Search code examples
htmlcssms-wordgenerated-code

Styling Microsoft-Word-Generated HTML


Ugh. Word is notorious for its bloated, convoluted, non-standards-compliant, non-semantic HTML. Unfortunately, I have a professor who is requiring us to generate an outline to very exacting standards. I'd rather not hand-write it, so I decided to make something that would be useful for my classmates as well. I created the outline using a simple numbered list in NeoOffice on my Mac, exported it as HTML, and wrote quite a bit of CSS to style it. Then, I got someone to create an ordered list in Word for Windows, export it as html, and send it to me to check compatibility. After scrolling miles down the page, trying to repress a shudder, I saw a problem. Word did not use <ol> and <li>. It used mountains of nested <span>s with classes out the wazoo. I hate to see all my work go to waste, but this content is impossible to work with—I'd have to style on a document-to-document basis, rather than with a universal stylesheet.
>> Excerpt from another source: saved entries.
Relaxed structures from a DFT study of interstitial O at the Σ5 (310)[001] symmetric tilt grain boundary in CsCl-type RhAl

They can include metastable forms and reference structures, such as a clean host or a free molecule. Learned potentials proposed many of the starting structures, and made any amorphous part.

A periodic cell (Al78ORh78), relaxed in r2SCAN with the first 24 atoms held:
157
Lattice="8.9356 0 0 0 9.419 0 0 0 25.4271" pbc="T T T"
Rh 0 4.357 0
Rh 2.979 4.357 0
Rh 5.957 4.357 0
Al 1.489 8.92 0
Al 4.468 8.92 0
Al 7.446 8.92 0
Rh 0 1.324 1.293
Rh 2.979 1.324 1.293
Rh 5.957 1.324 1.293
Al 1.489 6.071 1.302
Al 4.468 6.071 1.302
Al 7.446 6.071 1.302
Al 1.489 3.238 1.938
Al 4.468 3.238 1.938
Al 7.446 3.238 1.938
Al 1.489 3.238 23.49
Al 4.468 3.238 23.49
Al 7.446 3.238 23.49
Rh 0 1.324 24.134
Rh 2.979 1.324 24.134
Rh 5.957 1.324 24.134
Al 1.489 6.071 24.125
Al 4.468 6.071 24.125
Al 7.446 6.071 24.125
Rh 0 7.965 2.075
Rh 2.978 7.965 2.074
Rh 5.957 7.964 2.071
Al 1.489 0.453 3.055
Al 4.467 0.452 3.054
Al 7.446 0.452 3.054
Rh 0 5.111 3.056
Rh 2.978 5.11 3.055
Rh 5.957 5.11 3.056
Rh 0 2.364 4.017
Rh 2.977 2.364 4.017
Rh 5.957 2.363 4.016
Al 1.489 7.07 3.965
Al 4.467 7.069 3.963
Al 7.446 7.069 3.964
Al 1.489 4.218 4.947
Al 4.466 4.218 4.944
Al 7.447 4.218 4.944
Rh 0 8.948 4.948
Rh 2.978 8.948 4.947
Rh 5.957 8.945 4.942
Al 1.489 1.434 5.869
Al 4.466 1.433 5.866
Al 7.447 1.433 5.866
Rh 0 6.13 5.853
Rh 2.977 6.13 5.853
Rh 5.957 6.129 5.853
Rh -0.001 3.324 6.849
Rh 2.977 3.324 6.848
Rh 5.956 3.326 6.842
Al 1.488 8.017 6.836
Al 4.465 8.015 6.832
Al 7.447 8.016 6.832
Rh 0.004 0.498 7.737
Rh 2.973 0.497 7.736
Rh 5.956 0.497 7.733
Al 1.488 5.236 7.761
Al 4.465 5.236 7.755
Al 7.448 5.236 7.755
Al 1.489 2.386 8.742
Al 4.485 2.376 8.724
Al 7.427 2.376 8.725
Rh 2.977 7.09 8.693
Rh 5.956 7.085 8.685
Rh 8.934 7.09 8.693
Rh 2.982 4.342 9.648
Rh 5.956 4.341 9.641
Rh 8.93 4.341 9.649
Al 4.485 8.998 9.637
Al 7.427 8.998 9.638
Al 1.488 9.006 9.655
Rh 3.06 1.472 10.529
Rh 8.852 1.471 10.53
Rh 5.955 1.478 10.643
Al 1.488 6.23 10.783
Al 4.466 6.198 10.776
Al 7.446 6.198 10.776
Al 4.482 3.38 11.404
Al 7.428 3.38 11.404
Al 1.489 3.471 11.386
Rh 2.988 8.145 11.417
Rh 5.955 8.103 11.417
Rh 8.922 8.145 11.417
O 1.487 2.091 12.52
Al 4.507 0.498 12.73
Al 7.407 0.498 12.73
Rh 2.998 5.124 12.717
Rh 5.956 5.08 12.727
Rh 8.916 5.124 12.717
Al 1.49 0.321 12.818
Al 1.49 3.267 13.963
Al 4.474 3.315 14.005
Al 7.444 3.315 14.006
Rh 2.999 8.067 14.02
Rh 5.959 8.055 14.015
Rh 8.919 8.067 14.02
Al 1.49 6.149 14.655
Al 4.472 6.143 14.678
Al 7.445 6.143 14.678
Rh 5.959 1.425 14.819
Rh 3.048 1.404 14.891
Rh 8.869 1.404 14.893
Rh 0.01 4.271 15.755
Rh 2.97 4.271 15.754
Rh 5.958 4.281 15.775
Al 1.491 8.946 15.779
Al 4.488 8.932 15.798
Al 7.43 8.932 15.799
Al 1.49 2.328 16.683
Al 4.48 2.335 16.71
Al 7.437 2.335 16.71
Rh 0.004 7.035 16.741
Rh 2.978 7.034 16.74
Rh 5.959 7.03 16.751
Rh 0.004 0.449 17.699
Rh 2.976 0.448 17.699
Rh 5.958 0.454 17.695
Al 1.49 5.183 17.657
Al 4.46 5.182 17.66
Al 7.456 5.182 17.66
Rh 0.003 3.284 18.577
Rh 2.977 3.284 18.577
Rh 5.958 3.288 18.584
Al 1.49 7.975 18.599
Al 4.467 7.973 18.601
Al 7.449 7.973 18.601
Al 1.49 1.399 19.562
Al 4.467 1.4 19.564
Al 7.448 1.4 19.564
Rh 0.001 6.093 19.573
Rh 2.977 6.093 19.573
Rh 5.957 6.092 19.573
Al 1.49 4.19 20.482
Al 4.466 4.19 20.483
Al 7.449 4.19 20.483
Rh 0.001 8.918 20.486
Rh 2.979 8.918 20.486
Rh 5.957 8.918 20.485
Rh 0 2.341 21.41
Rh 2.978 2.341 21.41
Rh 5.957 2.342 21.41
Al 1.49 7.046 21.462
Al 4.469 7.046 21.462
Al 7.446 7.046 21.462
Al 1.49 0.439 22.376
Al 4.468 0.439 22.376
Al 7.446 0.439 22.376
Rh 0 5.097 22.373
Rh 2.979 5.097 22.373
Rh 5.957 5.096 22.372
Rh 0 7.957 23.353
Rh 2.978 7.957 23.353
Rh 5.957 7.958 23.354

A slab (Al78ORh78), relaxed in r2SCAN with the first 24 atoms held:
157
Lattice="8.9356 0 0 0 9.419 0 0 0 38.47" pbc="T T F"
Al 1.491 3.22 15.878
Al 4.47 3.22 15.878
Al 7.448 3.22 15.878
Rh 0.002 1.298 16.538
Rh 2.98 1.298 16.538
Rh 5.959 1.298 16.538
Al 1.491 6.065 16.52
Al 4.47 6.065 16.52
Al 7.448 6.065 16.52
Rh 0.002 4.334 17.822
Rh 2.98 4.334 17.822
Rh 5.959 4.334 17.822
Al 1.491 8.882 17.813
Al 4.47 8.882 17.813
Al 7.448 8.882 17.813
Rh 0.002 1.294 19.109
Rh 2.98 1.294 19.109
Rh 5.959 1.294 19.109
Al 1.491 6.041 19.126
Al 4.47 6.041 19.126
Al 7.448 6.041 19.126
Al 1.491 3.213 19.758
Al 4.47 3.213 19.758
Al 7.448 3.213 19.758
O 0.002 3.054 5.409
Al 1.428 3.218 6.421
Al 7.512 3.219 6.421
Al 4.469 3.184 6.512
Rh 2.959 1.392 7.334
Rh 5.979 1.391 7.334
Rh 0.001 1.287 7.4
Al 1.502 8.866 8.137
Al 4.469 8.916 8.117
Al 7.437 8.866 8.137
Rh 2.947 4.224 8.163
Rh 5.991 4.224 8.162
Rh 0.002 4.269 8.299
Al 1.488 2.383 9.106
Al 4.47 2.38 9.106
Al 7.45 2.383 9.106
Rh 0.001 7.096 9.147
Rh 2.99 7.11 9.133
Rh 5.948 7.11 9.133
Al 4.469 5.204 9.94
Al 1.517 5.231 10.01
Al 7.422 5.231 10.01
Rh 0.002 0.479 10.09
Rh 2.981 0.487 10.088
Rh 5.958 0.487 10.088
Al 1.494 7.98 10.949
Al 4.469 7.984 10.947
Al 7.445 7.98 10.949
Rh 0.002 3.298 11.032
Rh 2.984 3.307 11.006
Rh 5.956 3.307 11.005
Al 1.489 1.412 11.94
Al 4.469 1.41 11.941
Al 7.449 1.412 11.94
Rh 0.002 6.092 11.982
Rh 2.987 6.095 11.976
Rh 5.951 6.095 11.976
Al 1.493 4.202 12.874
Al 4.469 4.201 12.869
Al 7.446 4.201 12.874
Rh 0.001 8.923 12.856
Rh 2.98 8.922 12.863
Rh 5.958 8.922 12.863
Rh 0.001 2.343 13.826
Rh 2.981 2.342 13.82
Rh 5.957 2.342 13.82
Al 1.492 7.045 13.832
Al 4.469 7.049 13.838
Al 7.447 7.045 13.831
Al 1.489 0.436 14.751
Al 4.469 0.434 14.753
Al 7.45 0.436 14.751
Rh 0.002 5.089 14.784
Rh 2.981 5.089 14.782
Rh 5.958 5.089 14.782
Rh 0.002 7.951 15.73
Rh 2.979 7.951 15.739
Rh 5.961 7.951 15.738
Rh 0.001 7.935 19.904
Rh 2.98 7.934 19.902
Rh 5.957 7.935 19.902
Al 1.49 0.421 20.874
Al 4.469 0.421 20.874
Al 7.448 0.421 20.874
Rh 0.001 5.079 20.887
Rh 2.98 5.079 20.886
Rh 5.958 5.079 20.887
Rh 0.001 2.322 21.838
Rh 2.98 2.322 21.838
Rh 5.958 2.322 21.838
Al 1.491 7.028 21.795
Al 4.469 7.028 21.795
Al 7.448 7.028 21.795
Al 1.491 4.175 22.772
Al 4.47 4.174 22.772
Al 7.448 4.175 22.772
Rh 0.002 8.909 22.781
Rh 2.98 8.909 22.781
Rh 5.959 8.909 22.781
Al 1.491 1.39 23.691
Al 4.469 1.39 23.69
Al 7.448 1.39 23.691
Rh 0.002 6.085 23.698
Rh 2.981 6.085 23.698
Rh 5.959 6.085 23.698
Al 1.491 7.977 24.649
Al 4.47 7.977 24.649
Al 7.448 7.977 24.649
Rh 0.002 3.261 24.662
Rh 2.981 3.261 24.662
Rh 5.959 3.261 24.662
Rh 0.002 0.459 25.596
Rh 2.98 0.459 25.596
Rh 5.959 0.459 25.596
Al 1.491 5.152 25.598
Al 4.47 5.152 25.598
Al 7.448 5.152 25.598
Rh 0.002 7.049 26.519
Rh 2.98 7.049 26.519
Rh 5.959 7.049 26.519
Al 1.491 2.329 26.576
Al 4.47 2.33 26.576
Al 7.448 2.329 26.576
Rh 0.002 4.204 27.451
Rh 2.98 4.204 27.451
Rh 5.959 4.204 27.451
Al 1.491 8.969 27.481
Al 4.47 8.969 27.481
Al 7.448 8.969 27.481
Al 1.491 6.104 28.411
Al 4.469 6.104 28.411
Al 7.448 6.104 28.411
Rh 0.002 1.448 28.512
Rh 2.981 1.448 28.513
Rh 5.959 1.448 28.513
Rh 0.002 8.018 29.274
Rh 2.98 8.018 29.274
Rh 5.959 8.018 29.274
Al 1.491 3.328 29.484
Al 4.469 3.328 29.484
Al 7.448 3.328 29.484
Rh 0.001 5.221 30.193
Rh 2.98 5.221 30.193
Rh 5.958 5.221 30.193
Al 1.491 0.412 30.344
Al 4.47 0.412 30.344
Al 7.448 0.412 30.344
Al 1.491 6.961 31.217
Al 4.469 6.961 31.217
Al 7.448 6.961 31.217
Rh 0.002 8.766 31.982
Rh 2.981 8.766 31.982
Rh 5.959 8.766 31.982

A slab (Al78ORh78), relaxed in r2SCAN with the first 24 atoms held:
157
Lattice="8.9356 0 0 0 9.419 0 0 0 38.47" pbc="T T F"
Al 1.491 3.22 15.878
Al 4.47 3.22 15.878
Al 7.448 3.22 15.878
Rh 0.002 1.298 16.538
Rh 2.98 1.298 16.538
Rh 5.959 1.298 16.538
Al 1.491 6.065 16.52
Al 4.47 6.065 16.52
Al 7.448 6.065 16.52
Rh 0.002 4.334 17.822
Rh 2.98 4.334 17.822
Rh 5.959 4.334 17.822
Al 1.491 8.882 17.813
Al 4.47 8.882 17.813
Al 7.448 8.882 17.813
Rh 0.002 1.294 19.109
Rh 2.98 1.294 19.109
Rh 5.959 1.294 19.109
Al 1.491 6.041 19.126
Al 4.47 6.041 19.126
Al 7.448 6.041 19.126
Al 1.491 3.213 19.758
Al 4.47 3.213 19.758
Al 7.448 3.213 19.758
Al 4.47 3.207 6.507
Al 1.504 3.259 6.506
Al 7.437 3.258 6.506
O 0.002 8.705 7.024
Rh 2.972 1.395 7.34
Rh 5.968 1.395 7.338
Rh 0.002 1.504 7.302
Al 1.476 8.853 8.049
Al 7.463 8.853 8.049
Al 4.47 8.905 8.118
Rh 0.002 4.238 8.213
Rh 2.993 4.247 8.207
Rh 5.947 4.247 8.207
Al 1.493 2.381 9.124
Al 4.47 2.371 9.122
Al 7.447 2.381 9.123
Rh 2.971 7.122 9.132
Rh 5.966 7.122 9.132
Rh 0.001 7.025 9.211
Al 1.506 5.205 10.004
Al 4.47 5.239 9.988
Al 7.433 5.206 10.004
Rh 0.002 0.489 10.076
Rh 2.971 0.482 10.069
Rh 5.968 0.482 10.069
Al 1.491 7.995 10.947
Al 4.47 7.993 10.944
Al 7.447 7.995 10.947
Rh 0.002 3.31 11.023
Rh 2.984 3.308 11.013
Rh 5.956 3.308 11.012
Al 1.489 1.411 11.937
Al 4.47 1.404 11.926
Al 7.45 1.411 11.936
Rh 0.002 6.097 11.986
Rh 2.984 6.101 11.976
Rh 5.956 6.1 11.976
Al 1.493 4.202 12.876
Al 4.47 4.204 12.875
Al 7.446 4.202 12.876
Rh 0.002 8.922 12.87
Rh 2.979 8.925 12.858
Rh 5.96 8.925 12.858
Rh 0.001 2.341 13.821
Rh 2.982 2.342 13.818
Rh 5.957 2.342 13.818
Al 1.491 7.049 13.835
Al 7.448 7.049 13.835
Al 4.47 7.05 13.836
Al 4.47 0.437 14.749
Al 1.491 0.438 14.753
Al 7.448 0.438 14.753
Rh 0.001 5.093 14.78
Rh 2.981 5.091 14.782
Rh 5.958 5.092 14.782
Rh 0.002 7.951 15.741
Rh 2.981 7.951 15.735
Rh 5.959 7.951 15.736
Rh 0.001 7.935 19.902
Rh 2.98 7.935 19.902
Rh 5.958 7.935 19.903
Al 1.491 0.421 20.874
Al 4.469 0.422 20.874
Al 7.448 0.421 20.874
Rh 0.001 5.079 20.886
Rh 2.98 5.079 20.887
Rh 5.959 5.079 20.887
Rh 0.001 2.323 21.838
Rh 2.98 2.323 21.838
Rh 5.959 2.323 21.838
Al 1.491 7.028 21.795
Al 4.469 7.028 21.795
Al 7.448 7.028 21.795
Al 1.491 4.175 22.772
Al 4.47 4.175 22.772
Al 7.448 4.175 22.772
Rh 0.002 8.909 22.781
Rh 2.981 8.909 22.781
Rh 5.959 8.909 22.781
Al 1.491 1.391 23.691
Al 4.47 1.391 23.691
Al 7.448 1.391 23.691
Rh 0.002 6.085 23.698
Rh 2.981 6.085 23.698
Rh 5.959 6.085 23.699
Al 1.491 7.977 24.649
Al 4.47 7.977 24.65
Al 7.448 7.977 24.649
Rh 0.002 3.262 24.662
Rh 2.981 3.262 24.662
Rh 5.959 3.262 24.662
Rh 0.002 0.459 25.596
Rh 2.98 0.46 25.596
Rh 5.959 0.46 25.596
Al 1.491 5.153 25.599
Al 4.47 5.153 25.599
Al 7.448 5.153 25.599
Rh 0.002 7.049 26.519
Rh 2.98 7.049 26.519
Rh 5.959 7.049 26.519
Al 1.491 2.33 26.577
Al 4.47 2.33 26.577
Al 7.448 2.33 26.577
Rh 0.002 4.204 27.452
Rh 2.981 4.204 27.452
Rh 5.959 4.204 27.452
Al 1.491 8.97 27.481
Al 4.47 8.97 27.481
Al 7.448 8.97 27.481
Al 1.491 6.104 28.411
Al 4.469 6.104 28.411
Al 7.448 6.104 28.411
Rh 0.003 1.448 28.513
Rh 2.981 1.449 28.513
Rh 5.96 1.449 28.513
Rh 0.002 8.019 29.275
Rh 2.981 8.019 29.275
Rh 5.959 8.019 29.275
Al 1.491 3.329 29.484
Al 4.47 3.329 29.484
Al 7.448 3.329 29.484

Ideally, Word would generate HTML using standard tags so that I could style it just like any other list, but this doesn't seem to be the case. How can I make it generate lists that actually use <ul> and <li> rather than <span>, or at least modify something in my code to somehow work with the way weird way it does create lists?


Solution

  • From doing some research, it appears that the approach of converting the document to HTML isn't practical. Word is simply too variable in its approach to file saving and HTML generation for a single document, not to mention differences among different versions of Word. Similar to Wyatt's suggestion, there may be ways to clean up the code, but none of them are perfect. Digging around the API may provide a way to parse this more easily, but it may turn out that this is in practice just as convoluted. It seems that using word as a list-generation tool simply is unrealistic.